5) Heaven on earth is promised to a faithful remnant following a time of bloody revolution

When demonic ideology is fully grown, this is what it leads to: millenarianism.

Millenarianism is the teaching that a select group of people is going to live in a paradise after a time of global catastrophe in which they cleanse the earth of all non-members.

This teaching was the basis of Nazism, Communism, and the Peoples Temple. It was the basis of our group.

And because this way of thinking has gained traction in some Evangelical circles, a lot of sincere Christians are under the conviction that this is what the Bible teaches.

But it’s not. Millenarianism has always been recognized as a heresy in mainstream, orthodox Christianity. It’s the foundational doctrine of cults and secret societies throughout history. The Catholic Church considers it so dangerous that the Catechism declares it “the Antichrist’s deception.” The Antichrist’s deception is the lie that we can consummate history through the spiritual transcendence of redemptive violence.

And I’ve had this fight over and over again because I keep running into Christians who claim to be appalled by everything Timothy taught and did, but they don’t understand what it was that made him such a dangerous person.

Just this week I was personally rebuked by a counselor for trying to renounce the idea that I’m called to be a chosen prophet calling down the end times. She told me to repent for thinking he was wrong about this!

I get the feeling that some people think the only thing wrong with Timothy is that he was gay.

But that’s not true. The problem with Timothy wasn’t his homosexuality. It’s that he believed this. He thought he was an end-times warrior getting ready to cleanse the world of all evil. He and his followers thought we were creating heaven on earth.

But what we really created, in the end, was much closer to hell.

And that’s where millenarianism leads you. It always ends in bloodshed, always. It’s so seductive because it seems so Christian and because it tantalizes us with the lure of being part of some secret, elite mission with world-historical implications. You can get high off of thinking that you’re living in the center of a cosmic drama that will rid the world of all evil. It’s a narcotic as powerful as any drug.

But the truth is that you don’t have to be “radical” or “special” or “on fire”. God still loves you. We don’t find Him primarily in dreams and visions (though I believe that those can be useful), but in the stuff of our everyday life.

You don’t have to save the world, because He’s already saved it through the Incarnation. You don’t have to escape your humanity because God, Himself, became human. He saves us in our humanity, not by taking us out of it.

Don’t run yourself ragged trying to call down God. He is already here.

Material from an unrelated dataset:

* amorphous InGaZnO4, O atom (bonded to 2 In and 2 Zn; 2.70 Å from the defect) at an O vacancy (charge 0; the missing O was bonded to 3 In and 1 Zn; nearest metals In at 1.7 Å, Zn at 1.7 Å, In at 2.3 Å, In at 2.6 Å and Ga at 3.6 Å): HSE06 on r²SCAN geometries (remark: such values missed their lab check; a learned potential made the glass; the sign means little, as η is near 1) ¹⁷O quadrupole coupling constant (C_Q) 2.34 MHz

He’s among us. He’s for us. He’s with us.

Emmanuel. God with us.

Now that’s a radical concept.


[1] “Even the injunction from the Hadith to love one’s neighbor in Islam traditionally means to love one’s fellow Muslim, not someone of another religion. Indeed, one is enjoined by the Qur’an not to make friends with them (17:87). Also, the Muslim obligation for charitable giving, zakat, is only for other Muslims, and must not be used for non-Muslims.” Robert Reilly, The Closing of the Muslim Mind.